- There are many reasons American companies have been going more and more global through recent decades. Though globalization of American companies and corporations brings disadvantages, especially to the United States itself, it also positively affects these companies. First of all, consumer markets in countries with developing economies are growing. People want to buy different goods and services and are solvent enough to do that; if not, they will turn to banks for consumer crediting programs to acquire what they want. Secondly, supported by well-executed and consistent advertising and PR strategies, expenditure to different world countries drastically increases brand recognition, especially if the company has a substantial line of brands. What is more, American companies go global, because of the taxes on the territory of the United States. For example, many of the countries located in Europe have lower tax rates, especially on the East. Consequently, American companies have ф chance to become more widespread and also receive substantially more profit. All of it also comes with a cheaper workforce: many people are ready to work for less money to achieve fundamental experience American companies can provide; it will be an important milestone in their career. Lastly, going overseas increases sales. It becomes evident when looking through the numbers. In 2010, McDonalds’s earned 66% of its revenue ($34 billion) outside of the U.S., Nike earned 50% ($21 billion of revenue); Amazon made striking 45% ($34 billion). To add to that, Intel, which is not so popular in America now because of Apple, owes most of its revenues to overseas markets (85% of $44 billion) (Newman, 2011). In addition, Wal-Mart has also been paving its way overseas, with 26% of $420 billion of revenues coming from outside of the U.S (Newman, 2011).

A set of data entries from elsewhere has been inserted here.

With r2SCAN+rVV10 shifted to the HSE06 gap, we obtain for C22H13BrO3 [No. 2] a long-wavelength refractive index of 1.97, an optical permittivity ε_opt of 3.89, a real part of the complex refractive index at 589 nm of 2.19, a birefringence in the long-wavelength limit of 0.558, a birefringence at 589 nm of 0.935 and a direct absorption edge (α = 1 μm⁻¹) of 2.49 eV.

With r2SCAN+rVV10, we obtain for Rb4BiNp3Te8 [R-3m] a saturation magnetization of 0.075 T.

Calculations on TlLi2AsBr6 [No. 148] with r2SCAN+rVV10 yield a hole eff. mass (ab plane) of 0.65 m0 and a c-axis hole effective mass of 0.47 m0.

Calculations on Th2Mn2Si2C [C2/m] with r²SCAN yield a barycentre of the filled part of the Si 3p band referenced to the Fermi energy of -2.93 eV, a number of electrons in occupied 2p states per C atom of 3.2 and a barycentre of the filled part of the C 2p band referenced to the Fermi energy of -3.29 eV.

Calculations on PtCa2SrBa [No. 123] with r²SCAN yield a V/N of 40.5 A^3/atom.

With r²SCAN, we obtain for Heusler GaVFe2 a K/μ of 1.64, a longitudinal wave velocity of 6.03 km s⁻¹, a sound velocity vT (shear mode) of 3.50 km s⁻¹, a Debye-averaged speed of sound of 3.88 km s⁻¹, a Debye temperature (ΘD) of 502 K and a minimal lattice thermal conductivity (k_min) of 1.4 W m-1 K-1.

Calculations on GaCu2CaSi [No. 44] with r²SCAN yield a partial DOS of Ca 3d states at EF per eV and Ca atom of 0.36, a partial DOS of Cu 3d states at EF per eV and Cu atom of 0.11, a partial DOS of Ga 4s states at EF per eV and Ga atom of 0.054, a partial DOS of Ga 4p states at EF per eV and Ga atom of 0.30 and a partial DOS of Si 3p states at EF per eV and Si atom of 0.41.

With r²SCAN, we obtain for Ga2Ba3 [No. 15] a real part of the dielectric function at 633 nm of -0.56 and an ε2 at 633 nm of 13.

- When entering new markets outside of the United States, American companies carefully consider not only the general international political environment, but also the political status quo in every taken country they are planning to enter in their overall strategies. Expenditure is a long-term run which may seriously suffer from uncertainty. So, the main concern here is political instability. Governments changing every year, with different political parties coming to power one after another, make it hard to find reliable representatives in different state bodies to protect the interests of the company. Moreover, political instability brings economic problems. For example, the national currency of a particular country can devaluate, which in its turns would make the products of American companies more expensive, and therefore, less competitive; it’s the foreign companies who suffer the most in such cases. In this light, such important expenses as salary or wages would also increase in order to keep the employees on their positions. In addition, economic instability does not allow planning far-reaching and consistent marketing strategies, because everything may change in the blink of an eye, wasting both time and money.
- I agree that cultural differences are greater in the modern world than they ever have been, and that is due to globalization. With the Internet almost erasing many of the boundaries of communication, with world population constantly increasing, more people migrate to other countries to live and work, searching for a better life. Such trend is common for developing countries, with many innates eager to find a new homeland. As the United States, most of the European countries (many among them already being multinational) become a home for very different cultures. Despite of migration policies in some of the countries, the process is surely inconvertible. Nowadays, we are all learning and trying to live with people from another countries and cultures. Some people and experts say globalization may dissolve boundaries between various cultures, destroying them (Carden, 2008). In my opinion, it mostly does the opposite, outlining peculiarities only common to a particular culture, reminding us we are different, and that we have a lot of cultural heritage to preserve and share with others. On some level, some of the cultures mix, so, as a consequence, marketing strategies should become more complex if companies want to reach their potential customer.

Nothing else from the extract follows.